## Task instructions
Please answer these questions from the pump–probe text below:
(a) What photon energy range does the broadband probe cover?
(b) In which sample is the transient reflectivity signal a positive variation of about 5% centered at 2.41 eV?
(c) What color is the line in Figure 2d for the new oscillator that models the additional narrow structure?

(Source extract Opens)

Ultrashort light pulses are used to impulsively inject optical excitons,
whose density is controlled by the light intensity. The broadband
probe (2.1–2.5 eV photon energy) measures the femto/picosecond
time evolution of the optical properties following the impulsive excitation.
In particular, we employ a resonant pumping scheme in which the pump
photon energy (≃2.41 eV) is tuned to the exciton energy, thus
limiting the direct generation of free carriers in the conduction
band.
Figure 2 panels a and b display the typical data collected from pump–probe experiments (see Supporting Information section S5 for experimental details) on CsPbBr3 disordered NCs and NC superlattices, respectively. For the disordered sample (see Figure 2a), the transient reflectivity signal ΔR/R is characterized by a positive reflectivity variation of the order of 5% centered at 2.41 eV. The same experiment performed on NC superlattices (see Figure 2b) displays a larger signal amplitude, with a similar spectral response around 2.41 eV and, additionally, a more structured spectral response extending down to ≃2.20 eV probe energy. The origin of these structures in the ΔR/R signal is assessed by performing a differential fit, which consists of modifying the parameters of the model describing the equilibrium optical properties that are responsible for the observed reflectivity variation. The starting point is the equilibrium optical conductivity that is obtained from a Kramers-Krönig constrained model matching the experimental absorbance of the samples and the temperature dependent trends reported in the literature (Supporting Information S6). In the 2–2.5 eV energy range, the model is dominated by the conduction band edge absorption (red dashed line in Figure 2c) and the exciton peak (blue dashed line), modeled through a Drude-Lorentz oscillator. The outcome of the differential fitting procedure is depicted in Figure 2 panels c and d, where the solid lines represent the out-of-equilibrium components of the optical conductivity σ1 necessary to fit the experimental ΔR/R signal (see the orange solid lines in the top panels of Figure 2a,b and Supporting Information S8 for details about the robustness of the fitting procedure). In order to reproduce the measured spectral response of CsPbBr3, for both samples it is necessary to assume (i) a decrease of the excitonic spectral weight and a concomitant blue-shift of the exciton energy and (ii) an increase of in-gap free-electron states accounted for by a red-shift of the semiconducting band gap. In addition to the (i,ii) contributions observed in both samples, the feature observed in the 2.2–2.4 eV energy range solely for NC superlattices (see Figure 2b) requires an additional narrow structure (iii) that we model through a new oscillator (green line in Figure 2d) appearing in the out-of-equilibrium optical conductivity.
Figure 2.

(Source extract Closes)
(Stored data Opens)

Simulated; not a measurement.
{"formula": "RhTi3S6", "space_group": "R-3", "property": "Bader charges", "method": {"name": "r²SCAN, with Bader's analysis of the density", "program": "our DFT code", "known_error": "In our tests on over 100 crystals, our DFT code's and VASP's mean charges of an element differed by 0.01 e in the median, and by about 0.3 e at most, in perchlorates, where our DFT code's match a calculation with all the electrons."}, "notes": ["A Bader charge is not an oxidation state: in a salt it's usually smaller, and in an alloy it also counts how the atoms share the space.", "Our own script averages the atoms' charges, and gives any maximum of the density on a bond between two like atoms of a non-metal or metalloid to those atoms.", "Electrons between the atoms, as in an electride, count as an atom's unless the density has a maximum there."], "values": {"mean_charges_e": {"Rh": 0.5, "Ti": 1.74, "S": -0.96}, "mean_basin_volumes_Å3": {"Rh": 14.3, "Ti": 8.9, "S": 21.9}}, "structure": {"cell": {"a": 5.896, "c": 17.199}, "sites": [["Rh", "3a", 0, 0, 0], ["Ti", "3b", 0, 0, 0.5], ["Ti", "6c", 0, 0, 0.171], ["S", "18f", -0.0012, 0.3364, 0.2504]], "relaxed_in": "r²SCAN", "starting_structure": "a calculated one from the Alexandria database"}, "ground_state": {"method": "r²SCAN", "program": "our DFT code", "energy_above_hull_meV_per_atom": 0, "magnetic_order": "none"}, "run_times": {"this_property": ["Our DFT code, r²SCAN single point with Bader charges (10 atoms, 648 k-points): 10 s on 16 vCPUs (AMD EPYC)."]}}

(Stored data Closes)

## Result for this exercise
(a) 2.1–2.5 eV
(b) The disordered CsPbBr3 NCs
(c) Green